START HERE
the cookbook that hit the spot
In the past five days I’ve made a roast chicken with turnips, chicken soup with bone broth, lemon anchovy salad dressing, egg fried rice and a Bolognese sauce, which is probably more than I’ve cooked for myself in the past 5 years combined. I also made a mozzarella and tomato salad that I ate with flakey salt and balsamic vinegar and tomorrow I will use my little dash waffle maker to knock out some breakfast for my kid. Of course by Friday evening I will be poking around in the fridge trying to make something out of nothing but let’s just say I keep my own promise to try out a version of miso soup with softened seaweed and get a small slab of that sushi grade salmon to cook up alongside. If I did manage that, I think it’d be safe to say I’m on some kind of roll.
But let’s not celebrate too soon. There will still be three whole days left of the week in which to make myself and a picky small person a meal we both have traditionally despised eating outside of a Japanese restaurant.
There were several contributing factors to this new found level of self care: the first is spending a shit ton of money on a Dutch oven. This thing is so heavy that I almost don’t want to wash it except for that it’s otherwise so easy to wash. The ceramic coating makes it both easy to clean and also not horrible for the environment and that’s well worth paying for. While it’s true I had to walk out of Sur La Table with my eyes closed when I saw the new color (LILAC!) I do like the practicality of a navy blue. It’s by far the nicest object in my kitchen but it’s lonely at the top.
I also live within the delivery perimeter of Bi-Rite market which stocks farmers market produce from all over California and the best of pantry items. Once I bought a navel orange in season from Bi-Rite and I literally have never tasted anything better in my entire life. Each segment was perfect. I learned about Bi-Right when my friend, Sara, was eating a chicken curry salad at the beach. When I said it looked good, she said the words “Bi-Rite” and shook her head with the same amazement I had when I ate that orange. How could anything taste this good? It felt impossible, as if it was something I was learning late in life; like a secret that I had stumbled upon while simultaneously having been searching for it desperately.
I’ve always struggled with food and for this I will blame my mom. I know last week I was on the verge of what might seem like compassion–the kind people talk about getting after having kids of their own and seeing how hard it all is and what a bind we’re all in and how their parents truly did the best with what they had. But I am not one of these people. For now let the record show that my mom taught me one thing about cooking and that was that leaving an open can of tomato sauce in the cabinet and then eating from that can again would give you botulism and then you’d drop dead. My mom is definitely reading this and laughing, in case you’re wondering how I had the courage to write that. She once told me that she knew I wanted her to help me learn how to bake but, oh well she didn’t.

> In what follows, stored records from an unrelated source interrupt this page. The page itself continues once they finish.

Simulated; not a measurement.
{"formula": "ThHSI", "space_group": "R3m", "property": "band gap", "method": {"name": "HSE06, without phonons or spin–orbit coupling, but for the values that name the coupling", "program": "dft", "known_error": "In our tests on crystals other than halides to which it gave 4 to 6 eV, HSE06 missed 14 measured band gaps by 0.4 eV on average, nearly always too narrow, and 28 edges of absorption by as much, either way."}, "notes": ["HSE06's band edges were sought on its k-mesh, at points where the ground state's bands lie at or near their edges, and where its own levels pointed to a narrower gap. So a place that symmetry doesn't fix is usually taken from those bands, and is only rough.", "The change that spin–orbit coupling makes to the gap is from HSE06 made self-consistent with it.", "Coordinates of k are in the reciprocal axes of the conventional cell."], "structure": {"cell": {"a": 4.061, "c": 21.045}, "sites": [["Th", "3a", 0, 0, 0], ["H", "3a", 0, 0, 0.343], ["S", "3a", 0, 0, 0.5949], ["I", "3a", 0, 0, 0.7756]], "relaxed_in": "r²SCAN+rVV10", "starting_structure": "a calculated one from the Alexandria database"}, "values": {"band_gap_eV": 4.11, "gap_type": "indirect", "valence_top_at": "near k = (0.12, 0.12, 0)", "conduction_bottom_at": "near k = (0.33, 0.34, 0.09)", "least_direct_gap_eV": 4.27, "least_direct_gap_at": "near k = (0.12, 0.12, 0)", "band_gap_with_spin_orbit_eV": 3.99, "least_direct_gap_with_spin_orbit_eV": 4.12}, "ground_state": {"method": "r²SCAN+rVV10", "program": "dft", "energy_above_hull_meV_per_atom": 10, "band_gap_eV": 3.37, "band_gap_with_spin_orbit_eV": 3.27, "magnetic_order": "none"}, "run_times": {"this_property": ["HSE06 single point with band energies, 2 runs (4 atoms): 7 s (50 k-points, bands at 5 k-points) and 7 s (32 k-points, bands at 2 k-points) on 16 vCPUs (AMD EPYC).", "HSE06+SOC single point with band energies (4 atoms, 32 k-points, bands at 2 k-points): 32 s on 16 vCPUs (AMD EPYC).", "Together these used 12 vCPU-minutes."]}}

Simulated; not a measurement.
{"formula": "Sr2Au3Sn5", "space_group": "Ibam", "property": "Bader charges", "method": {"name": "r²SCAN, with Bader's analysis of the density", "program": "our DFT code", "known_error": "In our tests on over 100 crystals, our DFT code's and VASP's mean charges of an element differed by 0.01 e in the median, and by about 0.3 e at most, in perchlorates, where our DFT code's match a calculation with all the electrons."}, "notes": ["Sites are numbered by element in the order of the structure's list, and are given only where an element's atoms differ by 0.05 e or more.", "A Bader charge is not an oxidation state: in a salt it's usually smaller, and in an alloy it also counts how the atoms share the space.", "Our own script averages the atoms' charges, and gives any maximum of the density on a bond between two like atoms of a non-metal or metalloid to those atoms.", "Electrons between the atoms, as in an electride, count as an atom's unless the density has a maximum there.", "The values leave out spin–orbit coupling.", "The remaining notes are on the crystal's structure and ground state.", "r²SCAN puts grey tin, the reference for Sn, about 0.1 eV per atom too far below white tin, the metal (against the real difference in Mehl et al., arXiv:2010.07168). So a metal's formation energy can be about 0.1 eV too high for each Sn atom, as our fit to measured intermetallics also finds, with a wide scatter. That changes its energy above the hull only where elemental Sn is a competing phase."], "values": {"mean_charges_e": {"Sr": 1.45, "Au": -1.08, "Sn": 0.06}, "charges_of_unlike_sites_e": {"Au1": -0.91, "Au2": -1.16, "Sn1": 0.21, "Sn2": 0.02, "Sn3": 0.03}, "mean_basin_volumes_Å3": {"Sr": 21.0, "Au": 29.2, "Sn": 26.7}}, "structure": {"cell": {"a": 11.642, "b": 13.372, "c": 6.754}, "sites": [["Sr", "8j", 0.2478, 0.1264, 0], ["Au", "4a", 0, 0, 0.25], ["Au", "8j", 0.1336, 0.3726, 0], ["Sn", "4b", 0.5, 0, 0.25], ["Sn", "8g", 0, 0.2522, 0.25], ["Sn", "8j", 0.1382, 0.8866, 0]], "relaxed_in": "r²SCAN", "starting_structure": "a calculated one from the Alexandria database"}, "ground_state": {"method": "r²SCAN", "program": "our DFT code", "energy_above_hull_meV_per_atom": 19, "magnetic_order": "none"}, "run_times": {"this_property": ["Our DFT code, r²SCAN single point with Bader charges (20 atoms, 192 k-points): 21 s on 16 vCPUs (AMD EPYC)."]}}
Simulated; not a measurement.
{"formula": "Ba2Mg6PdZn", "space_group": "Fm-3m", "property": "plasma frequency and Fermi velocity", "method": {"name": "r²SCAN", "program": "The DFT code and BoltzTraP2 26.3.1", "known_error": "In our tests on 28 metals, its plasma frequencies missed the measured ones by 13% in the median and were mostly too high, most of all in the magnets Fe and FeSn, at 1.7 and 2.6 times the measured."}, "notes": ["BoltzTraP2 interpolated the bands from 455 irreducible k-points. The sums over the Fermi surface are at 300 K, without spin–orbit coupling. The plasma frequency is Drude's, unscreened. All electrons are taken to have one mean free path λ, which isn't calculated. Correlations that make electrons heavier are left out.", "These are the figures of the magnetic order that is given, and can change much with that order.", "The remaining notes are on the crystal's structure and ground state.", "r²SCAN can give a metal moments that are too large, or that the real one lacks, and can choose the wrong order."], "values": {"plasma_frequency_eV": 2.7, "rms_fermi_velocity_1e5_m_per_s": 4.84, "resistivity_times_mean_free_path_1e-16_ohm_m2": 35.4, "spin_polarisation_of_current_percent": 31}, "structure": {"cell": {"a": 10.415}, "sites": [["Ba", "8c", 0.25, 0.25, 0.25], ["Mg", "24e", 0.2447, 0, 0], ["Pd", "4a", 0, 0, 0], ["Zn", "4b", 0.5, 0.5, 0.5]], "relaxed_in": "r²SCAN", "starting_structure": "a calculated one from the Alexandria database"}, "ground_state": {"method": "r²SCAN", "program": "dft", "energy_above_hull_meV_per_atom": 55, "magnetic_order": "ferromagnetic"}, "notes_on_the_results": {"notes": ["The mean plasma frequency is 2.19 eV for the majority spin and 1.58 eV for the minority spin, which add in squares. In these sums the two spins have 0.24 and 0.10 states per eV and atom, with root-mean-square velocities of 4.69 and 5.20 × 10⁵ m/s. With one relaxation time, the current's spin polarisation is 31%, in favour of the majority spin."]}, "run_times": {"this_property": ["r²SCAN single point with band energies, 9 runs (10 atoms, 7×7×7 k-mesh, spin-polarised): from 9 s (bands at 20 k-points) to 34 s (bands at 320 k-points) on 16 vCPUs (AMD EPYC), summing to 3.1 min.", "BoltzTraP2, band interpolation and Boltzmann transport, 5 runs (10 atoms, 11 bands): from 4 s (20 irreducible k-points) to 9 s (455 irreducible k-points) on 4 vCPUs (AMD EPYC), summing to 32 s.", "Together these used 52 vCPU-minutes."]}}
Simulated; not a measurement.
{"material": "I4/mcm Co₂B(110) on P-62m Yb₃Si₅(10-10)", "family": "joints between two conductors", "design": {"substrate": "Yb3Si5", "film": "Co2B", "fit": 1}, "method": "Our DFT code. r²SCAN+rVV10 with PAW at 480 eV and a dipole correction, on two stoichiometric slabs that meet at one interface, in vacuum. Each slab is about 12 Å thick. The learned potential PET-MAD, with D3, thins the strained film, relaxes each slab's far face, and searches the placings of a few stored endings. It moves a magnetic metal, and some other magnets, only as a whole, and those thin as a usual metal does. For up to three pairs of endings, DFT then relaxes up to 6 Å on each side of the interface, with the rest of the film rigid, and the same atoms of each slab alone. The values are those of the pair with the highest work of separation less the cost of its two cuts, which is the potential's less what the bare slabs gain in DFT. The crystals were relaxed once beforehand in VASP's r²SCAN+rVV10, and PET-MAD ranked their faces.", "check_against_measurements": {"summary": "The works were compared with published values for 30 pairs. The 6 pairs of solid elements, whose values rest on estimated surface energies, were 0.27 J/m² off (root mean square), but the 24 of a metal on a carbide, nitride or boride, mostly measured as liquid drops and then raised by 28% (the median by which the solid metals' calculated surface energies exceed their liquids' measured surface tensions), were 1.3 J/m² too high on average, and their differences hardly beat predicting none (1.15 against 1.26 J/m²). The work functions of 41 faces, nearly all of elements, were 0.31 eV off, and 0.11 eV too low on average. Works between other compounds, and the distance, are unchecked. About a fifth of the library was added after this comparison: most of its magnets, ordered alloys and semimetals, every crystal of over 24 atoms, and those with Pr, Nd or a noble gas.", "properties": {"work of separation": {"bar": "missed, with an error in a change of 1.18 J/m², against a bar of 0.45 and 1.44 for predicting no change", "least_change_taken_as_resolved": "1.45 J/m²"}, "contact potential": {"bar": "missed, with an error in a change of 0.41 eV, against a bar of 0.30 and 0.82 for predicting no change", "least_change_taken_as_resolved": "0.45 eV"}}}, "no_result": "The electrons did not reach self-consistency.", "run_times": ["structure search with the learned potential PET-MAD and D3 (64 atoms): 125 s on 16 vCPUs (AMD EPYC).", "r²SCAN+rVV10 relaxation of a slab in our DFT code, 8 runs (16 to 64 atoms): 39 to 30,510 s each on 16 vCPUs (AMD EPYC, Intel Xeon).", "a step, with no result, 2 runs: 13,698 to 20,074 s each on 16 vCPUs (AMD EPYC, Intel Xeon).", "r²SCAN+rVV10 relaxation of a slab in our DFT code, 2 runs (48 atoms): 88 to 165 s each on 16 vCPUs (AMD EPYC).", "r²SCAN+rVV10 single point of a slab in our DFT code, 2 runs (16 atoms): 34 to 72 s each on 16 vCPUs (AMD EPYC).", "r²SCAN+rVV10 single point of a slab in our DFT code, 2 runs (48 atoms): 281 to 297 s each on 16 vCPUs (AMD EPYC, Intel Xeon)."]}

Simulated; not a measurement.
{"formula": "K3TlTh2S6", "space_group": "C2/m", "property": "effective masses", "method": {"name": "r²SCAN+rVV10 without spin–orbit coupling or phonons, as the bare bands' conductivity masses, averaged over each edge's carriers at 300 K", "program": "The DFT code and BoltzTraP2 26.3.1", "known_error": "We have no test on the bands of thorium, whose masses depend strongly on the functional."}, "notes": ["A carrier's mass is the harmonic mean over directions.", "The distance to the next band is the least at one k-point, among the states within 0.1 eV of the edge.", "Values are capped at 50 mₑ. A heavier mass is only rough, and the interpolation's noise can make it far too light.", "In reality an actinide's 5f bands are much changed by spin–orbit coupling and by correlation, which are left out, so the figures for any edge that is made of them are only a rough guide.", "Coordinates of k are in the reciprocal axes of the conventional cell.", "The remaining notes are on the crystal's structure and ground state.", "The gap in r²SCAN+rVV10 is typically 20 to 30% too narrow, by our tests."], "structure": {"cell": {"a": 18.837, "b": 4.23, "c": 8.894, "beta": 103.03}, "sites": [["K", "2a", 0, 0, 0], ["K", "4i", 0.3482, 0, 0.6636], ["Tl", "2c", 0, 0, 0.5], ["Th", "4i", 0.3344, 0, 0.1702], ["S", "4i", 0.1761, 0, 0.63], ["S", "4i", 0.1769, 0, 0.0549], ["S", "4i", 0.4772, 0, 0.234]], "relaxed_in": "r²SCAN+rVV10", "starting_structure": "a calculated one from the Alexandria database"}, "values": {"electron_mass_mₑ": 1.0, "electron_masses_by_direction_mₑ": {"along b": 0.68, "along c": 0.71, "normal to the bc plane": "over 50"}, "electron_density_of_states_mass_mₑ": 1.8, "effective_density_of_conduction_states_at_300_K_per_cm3": 6.1e+19, "conduction_bottom_at": "zone-boundary point k = (1, 0, 0)", "distance_to_the_next_conduction_band_eV": 0.33, "hole_mass_mₑ": 1.5, "hole_masses_by_direction_mₑ": {"at 5° from c": 0.81, "along b": 1.4, "at 5° from the normal to the bc plane": 11}, "hole_density_of_states_mass_mₑ": 1.7, "effective_density_of_valence_states_at_300_K_per_cm3": 5.7e+19, "valence_top_at": "zone-boundary point k = (0, 0, 0.5)", "distance_to_the_next_valence_band_eV": 0.71}, "ground_state": {"method": "r²SCAN+rVV10", "program": "dft", "energy_above_hull_meV_per_atom": 45, "magnetic_order": "none"}, "notes_on_the_results": {"notes": ["Electrons, whose edge lies at the zone-boundary point k = (1, 0, 0): 0.68 mₑ along b, 0.71 along c and 80 normal to the bc plane, with a harmonic mean of 1.04. Their density-of-states mass, with all bands and valleys, is 1.81 mₑ. At the edge's own wavevector, the next band lies 0.44 eV higher. Among the states within 0.1 eV of the edge, that vertical distance falls to about 0.33 eV."]}, "run_times": {"this_property": ["r²SCAN+rVV10 single point with band energies, 5 runs (12 atoms, 36 k-points): from 8 s (bands at 50 k-points) to 17 s (bands at 320 k-points) on 16 vCPUs (Intel Xeon), summing to 67 s.", "BoltzTraP2, band interpolation and Boltzmann transport (12 atoms, 3 bands, 465 irreducible k-points): 3 s on 4 vCPUs (AMD EPYC).", "Together these used 18 vCPU-minutes."]}}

I knew as soon as I was pregnant, that cooking was going to be an issue. I asked a friend who was a single mom how she dealt with cooking, knowing I would be pretty much alone with that aspect of parenting.
“Do you have a crock pot?” I asked as if I even knew what one was. She assured me that it was going to be quite some time before my kid needed anything that came from a crock pot. Little did she know just how long—I nursed Olive until she was five (not exclusively). When I finally weaned her completely, I took her an indoor play space filled with all kinds of narrative toys that I hadn’t stocked in our own house. Within a few minutes of arriving, she found a baby doll and held it up and looked me dead in the eye and said:
“Apologize to baby for not having the food she liked.”
Of course I did as she asked but still, for another three years, when 5pm came around I’d act like someone had come to take me to prison OUT OF THE BLUE.
The big turnaround came in February (new year, new me) when I bought Sohla El-Waylly’s “Start Here: Instructions for Becoming a Better Cook.” Her book starts with a chapter on all the things you need for your kitchen, which not coincidentally does include a good Dutch oven, along with the caveat that they can often be found on sale at Goodwill for much less than their high retail price. She also tells you what kind of cutting board you need and how many and what size to use for what. Some things I already had from my previous failed attempts at cooking: A micro plane for zesting. A juicer for citrus. Within a few weeks of reading the first chapter (it was also a revelation to me that people read cookbooks from beginning to end) I was buying myself saffron. I chopped radicchio and endive and then smashed the saffron together with salt. Then I zested the oranges and peeled them, pulling the pieces of fruit out from their white casing, and mixed it all together with olive oil. This salad is simple enough to be called a salad while adventurous enough to be called fresh and life-changing and a New Year’s resolution come true.